Religious freedom is generally respected. Islam is the state religion, although the government rarely interferes in the practice of non-Muslim faiths. The government monitors mosques closely, to prevent political activities. The government does not restrict academic freedom.

Algerian authorities have exploited the state of emergency, in effect since 1992, to curtail freedom of assembly. Government permits, sometimes difficult to obtain, are required for public meetings and a decree bans demonstrations in Algiers. In other areas of the country, security forces dispersed peaceful demonstrations in 2004, sometimes violently. Emergency laws have also impeded Algerians' right of association as well as their right to form political parties and nongovernmental organizations. The Algerian workers unions are largely thought to be allied with the government. Other professional associations maintain relative independence, but have been subjected to government harassment.

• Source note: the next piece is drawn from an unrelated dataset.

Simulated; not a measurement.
{"formula": "Y5As4P", "space_group": "I4/m", "property": "optical response and colour of a metal", "method": {"name": "r²SCAN", "program": "dft", "known_error": "In our tests on 21 metals, its reflectance near 633 nm missed the measured one by 4 percentage points in the median, but by 19 to 28 in copper, TiN and AuAl₂, and in an earlier test by 38 in VN."}, "notes": ["The spectrum is that of independent particles, without local fields or spin–orbit coupling. The free electrons' damping isn't calculated, but taken as 0.1 eV. The transitions between bands are smeared by 0.1 eV, and their lifetimes, which would smooth peaks and dips, are left out.", "A reflectance is a flat surface's at normal incidence, and the colour is that of its mirror reflection in daylight. They and ε are means over polarisations. The film is free-standing and has that mean ε, and the sunlight is AM1.5G. The sphere is far smaller than the wavelength, and a value for a range is a mean over photon energy.", "The lowest plasmon is taken as the first energy at which ε₁ rises through zero with an ε₂ under 2, or under 5 if that zero is sharp. The strongest peak of energy loss can lie far higher. Over 8 eV ε₁ often grazes zero, so the plasmon can be many eV wide, and another zero could have counted. Its energy hasn't been tested against measurement."], "structure": {"cell": {"a": 9.164, "c": 5.798}, "sites": [["Y", "2a", 0, 0, 0], ["Y", "8h", 0.2037, 0.4013, 0], ["As", "8h", 0.0991, 0.7, 0], ["P", "2b", 0, 0, 0.5]], "relaxed_in": "r²SCAN", "starting_structure": "a calculated one from the Alexandria database"}, "values": {"unscreened_plasma_energy_of_free_electrons_eV": 1.74, "polarisation_of_plasmon_and_onset": "none, as they are those of the mean ε", "lowest_plasmon_eV": 10.87, "interband_onset_eV": null, "reflectance_percent": {"450 nm": 35, "550 nm": 35, "633 nm": 37, "650 nm": 37}, "permittivity_at_633_nm": {"ε1": 8.2, "ε2": 10}, "interband_ε2": {"0.5 eV": 0.7, "0.75 eV": 0.36, "1 eV": 5.6, "1.25 eV": 10, "1.5 eV": 12, "2 eV": 10, "3 eV": 9.4, "5 eV": 9.2}, "colour_CIELAB": {"L*": 66, "a*": 1, "b*": 0, "C*": 2}, "sunlight_absorbed_by_an_opaque_piece_percent": 63, "daylight_through_a_10_nm_film_percent": 40, "width_of_hyperbolic_range_eV": 0.0, "absorption_of_a_small_sphere_in_water_um2_per_um3": {"400 to 700 nm": 12, "700 to 1350 nm": 3.8}, "mean_interband_ε2_from_800_to_2500_nm": 5.8}, "ground_state": {"method": "r²SCAN", "program": "dft", "energy_above_hull_meV_per_atom": 3, "magnetic_order": "none"}, "notes_on_the_results": {"notes": ["The mean ε₁ first rises through zero at 0.46 eV, but with an ε₂ of 4.0 that is too damped to count as a plasmon. With such a loss a zero counts only if its width is under a fifth of its energy, and this one's width is 0.11 eV, which depends on the assumed damping. The lowest zero that is sharp, or has little loss, is the plasmon at 10.87 eV.", "Up to 8 eV, the mean ε₂ of the transitions between bands has a local peak of 13 at 1.6 eV. It is already over 1 at 0.3 eV, the lowest energy that is looked at, so no onset is given. But it falls under 1 higher up. Counting only energies below 5 eV, it stays there longest from 0.46 eV, and that stretch ends at 0.82 eV. A clear window, in which it stays under 1 just above the plasmon, is looked for only where the plasmon lies under 5 eV.", "The absorption of a small sphere of it in water has no strong, clear peak between 0.5 and 5 eV, but rises to 43 μm² per μm³ by 5 eV. The sphere's plasmon needs ε₁ near −3.5 and a small ε₂."]}, "run_times": {"this_property": ["r²SCAN single point with independent-particle optics (10 atoms, 256 k-points, 128-point k-mesh for the optics, 154 bands, k·p interpolation between the k-points): 96 s on 4 vCPUs (AMD EPYC)."]}}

While the human rights situation has improved, torture has not ended, thousands arrested remain "disappeared," and investigations into human rights abuses are rarely carried out. Human rights activists say that the judiciary is not independent except for a few judges who are subject to disciplinary or other repressive measures. FIS leaders Abassi Madani and Ali Belhadj were released in July 2003 at the end of their 12-year sentences. Belhadj was briefly re-arrested in the summer of 2004 while attending the wedding of the daughter of a deceased FIS founder.

The government in late 2003 established an ad hoc mechanism to look into the issue of the more than 7,000 "disappearances," mostly dating to the mid-1990s, and to serve as an interface with the families of the victims. The committee lacked the power to investigate the cases or end the impunity enjoyed by those responsible for the violations. In 2004, Amnesty International called on the government to conduct full investigations of human rights abuses by armed groups, security forces, and state-armed militias. It also asked for the investigation of mass graves believed to contain the bodies of victims killed by armed groups or by state-sponsored militia during the mid-1990s. In November 2004, President Bouteflika said a general amnesty covering all those implicated in the sectarian violence of the past decade would be considered. It would include armed Islamists as well as members of the security forces accused of torture and summary executions.

Berbers comprise approximately 20 percent of the population. However, their cultural identity and language are not fully recognized, and riots have erupted over the last few years, leaving scores dead. In his acceptance speech, Bouteflika called for a return to the negotiating table, but in September 2004, police clashed with Berber activists protesting that Bouteflika was not meeting their demands.

The law provides for freedom of domestic and foreign travel, and freedom to emigrate; however, the government at times restricted these rights, especially concerning former FIS leaders. The government also does not allow draft-age men to leave the country without a special permit. Under the State of Emergency, the Interior Minister and the provincial governors may deny residency in certain districts to persons regarded as threats to public order.

Women face discrimination in several areas. The 1984 Family Code, based largely on Sharia (Islamic law), places women under the legal guardianship of a husband or male relative. The code allows men to have up to four wives and makes divorce easy for men but nearly impossible for women. After Bouteflika promised to focus on reform, in September 2004 the government said it would press ahead with a bill reversing many of the code's articles, despite protests by Islamic political parties and clerics. However, by the end of the year no change had taken place. Some feminist groups have asked for the family law to be scrapped altogether.